_EXERCISE OBJECTIVE_
State whether each statement below agrees with the passage on travel souvenirs, giving yes or no and quoting the deciding words from the passage: 1. The man with the Big Ben tattoo was from London. 2. The writer used to put souvenirs away in a kitchen drawer or a box. 3. When buying a souvenir, the writer cares most about price.

The spoils of travel

The spoils of travel

 

 

 

I once found myself seated next to someone with an elaborate tattoo of Big Ben on his forearm. I asked if he was from London, and he replied “No, but I visited there once.” I asked if he’d travelled anywhere else and he said he hadn’t, which I thought was probably just as well otherwise he’d be like a cross between a coffee table book and the painted man.

 

Souvenirs form a very important part of travel. I used to pick up the obligatory miniature Leaning Tower of Pisa; the White House snow globe; the Egyptian hieroglyphic bookmark; the three-legged, small, carved wooden rhino (cheaper than the ones with four legs) and the clip-on koala, wherever I went. After a few trips I realized that I always consigned them to a kitchen drawer or a box never to be seen again, and I became a bit more discerning in my purchases. The first realization was that I didn’t need to buy anything. I didn’t have to buy the piece of varnished wood shaped like Suriname, with a battery-operated clock on the right and a stuffed piranha on the left, or the pottery hippopotamus with an ashtray for a mouth.

 

Instead, I started to look for one great item to mark each trip. If I didn’t see anything that fit that description, that was fine. Better to return home empty-handed than with a small nodding-headed corgi from London.

 

First thing to do is discover what your destination is renowned for. See what arts and crafts they make best. It might be wooden carvings, leather goods, silk or gold jewellery. Next, decide whether you actually want something like that. There’s not much point in getting the genuine hand-made stuffed guinea pig if you’re never going to display it! Finally, do some research to find the best places to go for quality and price.  For me, the most important thing is quality. I don’t mind paying good money, but I want something exceptional: something that will not only be a nice addition to my home, but also a great reminder of my trip. And, if you’re really shrewd and take it to the next level, it can actually be a good investment.

_RECORDS_

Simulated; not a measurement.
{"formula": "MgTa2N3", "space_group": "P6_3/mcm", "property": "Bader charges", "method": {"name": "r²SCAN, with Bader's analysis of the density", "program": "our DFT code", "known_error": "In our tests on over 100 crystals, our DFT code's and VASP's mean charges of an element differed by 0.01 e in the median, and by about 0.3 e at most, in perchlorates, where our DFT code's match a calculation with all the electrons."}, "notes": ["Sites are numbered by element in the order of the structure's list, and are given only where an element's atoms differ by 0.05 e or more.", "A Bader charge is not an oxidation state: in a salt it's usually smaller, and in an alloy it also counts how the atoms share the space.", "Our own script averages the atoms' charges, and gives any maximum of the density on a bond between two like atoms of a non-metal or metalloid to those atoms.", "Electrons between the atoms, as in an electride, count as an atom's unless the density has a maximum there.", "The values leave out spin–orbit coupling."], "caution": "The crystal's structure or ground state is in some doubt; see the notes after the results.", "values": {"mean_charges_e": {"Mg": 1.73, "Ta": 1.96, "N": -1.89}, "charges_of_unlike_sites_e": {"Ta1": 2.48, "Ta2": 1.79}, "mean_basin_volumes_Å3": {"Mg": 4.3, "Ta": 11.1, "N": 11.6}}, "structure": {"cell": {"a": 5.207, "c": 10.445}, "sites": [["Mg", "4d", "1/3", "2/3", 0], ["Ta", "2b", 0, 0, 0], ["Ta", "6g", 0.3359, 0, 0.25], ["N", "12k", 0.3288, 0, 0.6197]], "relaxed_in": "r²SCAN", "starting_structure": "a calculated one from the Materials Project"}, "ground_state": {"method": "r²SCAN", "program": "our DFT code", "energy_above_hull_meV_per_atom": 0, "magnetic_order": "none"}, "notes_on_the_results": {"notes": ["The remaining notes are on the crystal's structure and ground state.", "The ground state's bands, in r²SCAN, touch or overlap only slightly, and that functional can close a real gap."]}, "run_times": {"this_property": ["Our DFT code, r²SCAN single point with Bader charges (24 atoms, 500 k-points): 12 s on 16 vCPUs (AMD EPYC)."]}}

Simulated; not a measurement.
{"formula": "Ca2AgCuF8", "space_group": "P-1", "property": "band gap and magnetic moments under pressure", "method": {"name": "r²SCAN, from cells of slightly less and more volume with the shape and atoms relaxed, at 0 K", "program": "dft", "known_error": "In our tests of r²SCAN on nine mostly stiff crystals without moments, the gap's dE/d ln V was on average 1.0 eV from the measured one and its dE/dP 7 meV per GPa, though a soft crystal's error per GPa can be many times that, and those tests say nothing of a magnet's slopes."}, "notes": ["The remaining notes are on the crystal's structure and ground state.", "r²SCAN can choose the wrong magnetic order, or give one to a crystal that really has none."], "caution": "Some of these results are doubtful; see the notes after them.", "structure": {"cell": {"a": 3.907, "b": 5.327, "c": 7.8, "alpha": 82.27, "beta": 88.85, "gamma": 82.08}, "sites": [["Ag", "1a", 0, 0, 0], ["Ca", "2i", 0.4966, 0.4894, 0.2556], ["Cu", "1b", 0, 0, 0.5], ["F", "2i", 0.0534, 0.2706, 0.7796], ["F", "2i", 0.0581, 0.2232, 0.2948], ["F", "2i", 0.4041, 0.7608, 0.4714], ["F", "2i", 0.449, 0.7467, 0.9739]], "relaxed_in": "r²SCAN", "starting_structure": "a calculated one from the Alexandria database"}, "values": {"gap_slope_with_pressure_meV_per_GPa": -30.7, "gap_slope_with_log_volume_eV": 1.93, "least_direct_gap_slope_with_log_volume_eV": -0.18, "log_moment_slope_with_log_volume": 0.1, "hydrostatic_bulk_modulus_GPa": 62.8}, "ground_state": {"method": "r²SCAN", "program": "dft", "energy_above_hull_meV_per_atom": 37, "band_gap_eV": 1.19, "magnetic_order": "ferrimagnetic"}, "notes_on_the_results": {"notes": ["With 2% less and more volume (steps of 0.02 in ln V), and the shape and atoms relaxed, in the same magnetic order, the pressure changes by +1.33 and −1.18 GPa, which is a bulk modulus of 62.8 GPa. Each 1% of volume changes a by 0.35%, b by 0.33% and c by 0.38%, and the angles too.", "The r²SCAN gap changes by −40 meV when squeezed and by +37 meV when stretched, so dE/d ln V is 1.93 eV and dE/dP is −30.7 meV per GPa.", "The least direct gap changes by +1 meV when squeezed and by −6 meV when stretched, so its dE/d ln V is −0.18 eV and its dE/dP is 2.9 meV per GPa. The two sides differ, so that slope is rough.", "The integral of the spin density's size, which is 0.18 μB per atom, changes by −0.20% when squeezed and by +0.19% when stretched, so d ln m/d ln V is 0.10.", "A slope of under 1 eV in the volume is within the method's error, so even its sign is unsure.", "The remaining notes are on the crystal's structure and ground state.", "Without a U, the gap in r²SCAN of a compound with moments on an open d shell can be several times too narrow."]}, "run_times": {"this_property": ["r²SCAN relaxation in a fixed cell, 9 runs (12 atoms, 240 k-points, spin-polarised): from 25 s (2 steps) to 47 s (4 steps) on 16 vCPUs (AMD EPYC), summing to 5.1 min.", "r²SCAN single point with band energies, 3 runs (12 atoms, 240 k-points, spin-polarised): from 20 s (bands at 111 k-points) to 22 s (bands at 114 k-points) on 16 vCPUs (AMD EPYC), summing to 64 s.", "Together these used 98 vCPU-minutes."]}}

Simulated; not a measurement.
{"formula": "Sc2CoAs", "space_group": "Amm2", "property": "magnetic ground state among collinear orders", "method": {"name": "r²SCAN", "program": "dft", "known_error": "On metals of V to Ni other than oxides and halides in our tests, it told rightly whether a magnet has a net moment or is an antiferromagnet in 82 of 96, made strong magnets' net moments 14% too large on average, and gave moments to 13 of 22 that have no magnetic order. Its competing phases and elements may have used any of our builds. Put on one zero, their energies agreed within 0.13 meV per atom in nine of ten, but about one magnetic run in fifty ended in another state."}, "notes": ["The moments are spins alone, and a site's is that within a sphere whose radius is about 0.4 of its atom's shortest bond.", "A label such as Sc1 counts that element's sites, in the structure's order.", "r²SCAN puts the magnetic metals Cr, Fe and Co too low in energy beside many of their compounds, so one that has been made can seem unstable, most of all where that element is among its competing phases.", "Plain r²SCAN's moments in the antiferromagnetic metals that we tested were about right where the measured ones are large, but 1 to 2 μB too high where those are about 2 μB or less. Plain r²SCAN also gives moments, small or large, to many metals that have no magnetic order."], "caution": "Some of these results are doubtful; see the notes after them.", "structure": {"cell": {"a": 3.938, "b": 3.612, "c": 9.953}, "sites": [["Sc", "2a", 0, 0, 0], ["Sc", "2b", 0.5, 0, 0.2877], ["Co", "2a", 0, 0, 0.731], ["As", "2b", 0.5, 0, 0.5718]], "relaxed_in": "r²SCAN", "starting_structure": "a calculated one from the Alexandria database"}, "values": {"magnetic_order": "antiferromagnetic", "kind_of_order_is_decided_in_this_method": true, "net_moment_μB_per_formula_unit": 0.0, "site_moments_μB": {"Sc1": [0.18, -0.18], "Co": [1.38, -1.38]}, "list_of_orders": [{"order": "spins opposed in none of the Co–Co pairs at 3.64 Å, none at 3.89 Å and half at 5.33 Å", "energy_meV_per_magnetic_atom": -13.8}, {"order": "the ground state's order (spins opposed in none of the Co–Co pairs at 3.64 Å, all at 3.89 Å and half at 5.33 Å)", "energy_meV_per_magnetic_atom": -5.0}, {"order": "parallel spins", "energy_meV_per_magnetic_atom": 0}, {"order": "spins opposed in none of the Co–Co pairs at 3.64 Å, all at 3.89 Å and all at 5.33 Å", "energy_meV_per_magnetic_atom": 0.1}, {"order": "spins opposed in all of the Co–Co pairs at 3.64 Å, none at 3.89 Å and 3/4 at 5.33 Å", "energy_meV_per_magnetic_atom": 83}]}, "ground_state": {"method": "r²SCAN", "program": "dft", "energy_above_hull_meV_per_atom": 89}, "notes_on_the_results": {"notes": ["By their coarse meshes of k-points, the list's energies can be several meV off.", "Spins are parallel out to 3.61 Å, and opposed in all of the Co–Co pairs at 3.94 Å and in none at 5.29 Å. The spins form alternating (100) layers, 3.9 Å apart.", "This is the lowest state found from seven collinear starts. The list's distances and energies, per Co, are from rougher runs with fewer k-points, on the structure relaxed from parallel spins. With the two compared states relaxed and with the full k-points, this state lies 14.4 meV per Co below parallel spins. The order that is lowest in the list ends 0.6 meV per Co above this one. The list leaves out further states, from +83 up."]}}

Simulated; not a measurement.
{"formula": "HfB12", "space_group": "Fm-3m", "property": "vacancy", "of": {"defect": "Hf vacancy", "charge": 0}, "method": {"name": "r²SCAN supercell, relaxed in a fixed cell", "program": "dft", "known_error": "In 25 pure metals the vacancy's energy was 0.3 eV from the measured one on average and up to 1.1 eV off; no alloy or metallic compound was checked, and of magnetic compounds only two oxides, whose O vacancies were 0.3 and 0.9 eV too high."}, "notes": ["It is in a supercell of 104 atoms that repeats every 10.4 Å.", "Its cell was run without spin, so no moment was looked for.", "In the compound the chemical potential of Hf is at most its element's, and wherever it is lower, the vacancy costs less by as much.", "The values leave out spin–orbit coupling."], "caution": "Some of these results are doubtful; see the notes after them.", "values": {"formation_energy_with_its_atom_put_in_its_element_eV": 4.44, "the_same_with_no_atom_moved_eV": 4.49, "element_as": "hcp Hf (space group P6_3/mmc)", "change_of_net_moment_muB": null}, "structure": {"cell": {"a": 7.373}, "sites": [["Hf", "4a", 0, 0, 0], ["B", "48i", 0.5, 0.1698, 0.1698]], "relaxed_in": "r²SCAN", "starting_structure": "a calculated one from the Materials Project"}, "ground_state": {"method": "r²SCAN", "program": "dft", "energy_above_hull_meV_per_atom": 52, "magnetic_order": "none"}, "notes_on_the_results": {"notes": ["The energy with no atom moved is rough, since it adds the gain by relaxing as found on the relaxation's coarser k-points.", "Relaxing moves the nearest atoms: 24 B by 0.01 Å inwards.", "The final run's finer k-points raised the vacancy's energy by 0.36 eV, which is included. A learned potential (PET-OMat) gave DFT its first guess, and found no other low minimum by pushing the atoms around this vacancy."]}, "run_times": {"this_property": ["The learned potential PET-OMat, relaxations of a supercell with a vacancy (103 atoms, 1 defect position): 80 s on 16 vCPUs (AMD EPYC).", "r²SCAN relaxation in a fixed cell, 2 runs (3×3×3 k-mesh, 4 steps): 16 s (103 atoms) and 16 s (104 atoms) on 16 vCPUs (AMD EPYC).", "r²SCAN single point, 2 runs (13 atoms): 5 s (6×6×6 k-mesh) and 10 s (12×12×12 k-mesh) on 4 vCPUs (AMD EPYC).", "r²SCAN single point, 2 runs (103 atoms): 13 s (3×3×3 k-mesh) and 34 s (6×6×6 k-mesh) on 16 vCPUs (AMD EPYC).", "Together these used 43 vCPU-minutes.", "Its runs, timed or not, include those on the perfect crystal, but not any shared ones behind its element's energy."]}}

_EXPECTED ANSWER_
1. No: "No, but I visited there once."
2. Yes: "I always consigned them to a kitchen drawer or a box never to be seen again"
3. No: "For me, the most important thing is quality."